The locals are imminently more interesting, thanks in part to a fever-pitch performance by David Wilmot as Seamus Gallagher, a fiery fisherman who forms a cantankerous connection with the bubbly Gilbert. Their scenes are a highlight, as Forte’s well-meaning but oblivious tourist clashes and charms Wilmot’s defensive yet boisterous villager. Their mercurial camaraderie certainly deserved more scenes like their roadside dance lesson.

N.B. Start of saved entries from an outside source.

DFT results

Q: What does DFT-r2SCAN give for Fe2CoAl4 [I4/mmm]?
A: The density is 4.90 g/cm³, the energy above competing phases is 122 meV/atom, the cohesive energy is 4.27 eV/atom and the states at Fermi level is 0.47 per eV per atom.

Q: What does DFT-r2SCAN give for Ti4As3 [I-43d]?
A: The shear modulus is 77 GPa and the Young's modulus is 196 GPa.

Q: What does the RPA on formation and cohesion (on r2SCAN's orbitals) give for Zn3PdSc4 [P4/mmm]?
A: The cohesive energy by the RPA is 3.34 eV per atom and the formation energy by the RPA is -0.51 eV per atom.

Task: estimate the DFT-r2SCAN result for Ac2C2Te [C2/c].
Answer: bulk modulus 62 GPa

Task: estimate the DFT-r2SCAN result for MnBa2O3 [C2/c].
Answer: magnetic moment 0.00 μB per atom

Q: What does DFT-r2SCAN give for Sc2Tb(10-14) [R-3m]?
A: The work function is 3.40 eV.

Task: estimate the DFT-r2SCAN result for Ga6V2Hf3(011) [Pmmn].
Answer: work function 4.29 eV

Task: estimate the DFT-r2SCAN result for Ca5Si3F(100) [I4/mcm].
Answer: surface energy 0.90 J/m²

Task: estimate the DFT-r2SCAN result for Zr3Sc5N8 [R-3m].
Answer: density 5.45 g/cm³, energy above competing phases 3 meV/atom, cohesive energy 6.85 eV/atom and states at Fermi level 0.21 per eV per atom

Q: What does DFT-r2SCAN give for V3Ti2C4 [C2/m]?
A: The volume is 10.4 Å³ per atom.

Task: estimate the DFT-HSE06 result for TiCaGeO5 [C2/c].
Answer: calculated band gap 4.48 eV

Q: What does DFT-r2SCAN give for the (111) surface of SrB4O7 [Pmn21]?
A: The surface energy is 1.18 J/m².

Task: estimate the DFT-r2SCAN result for ZrTiMo [Imma].
Answer: magnetic moment 0.00 μB per atom

Q: What does DFT-r2SCAN give for Co5Mn(010) [Cmmm]?
A: The surface energy is 2.38 J/m².

Task: estimate the DFT-HSE06 result for CdMgS2 [P-4m2].
Answer: calculated least direct gap 3.19 eV

Q: What does DFT-r2SCAN give for half-Heusler ScNiBi [F-43m]?
A: The formation energy is -0.70 eV per atom.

But he, along with his friends and neighbors, are also written to be sympathetic, which gets complicated as the past comes to light. Time and time again, the people of Bodkin push back on Gilbert’s inquiries. They’re fine letting sleeping dogs lie, they say. They’re ready to move on, to bring back the festival along with its better memories. The locals vs. the outsiders is framed as a battle over whose story merits hearing: the one that lets these people find peace, or the one that’s exposed by these prying podcasters. Maybe they’re one in the same. Maybe they’re not. The importance of a good story is put on a pedestal, alongside the truth, but “Bodkin” never mounts a firm case for cold case journalism (which is easily defensible when handled by professionals) or one that substantially supports the victims. The season can’t determine whether its own story is worth hearing, and that lack of clarity combined with flagging verisimilitude makes for an unsatisfying finish.

It’s not effective true crime, nor is it an effective censure of true crime. It’s somewhere in between, and that doesn’t really serve anyone. The true-crime genre certainly has its pitfalls, but it deserves sharper analysis than this.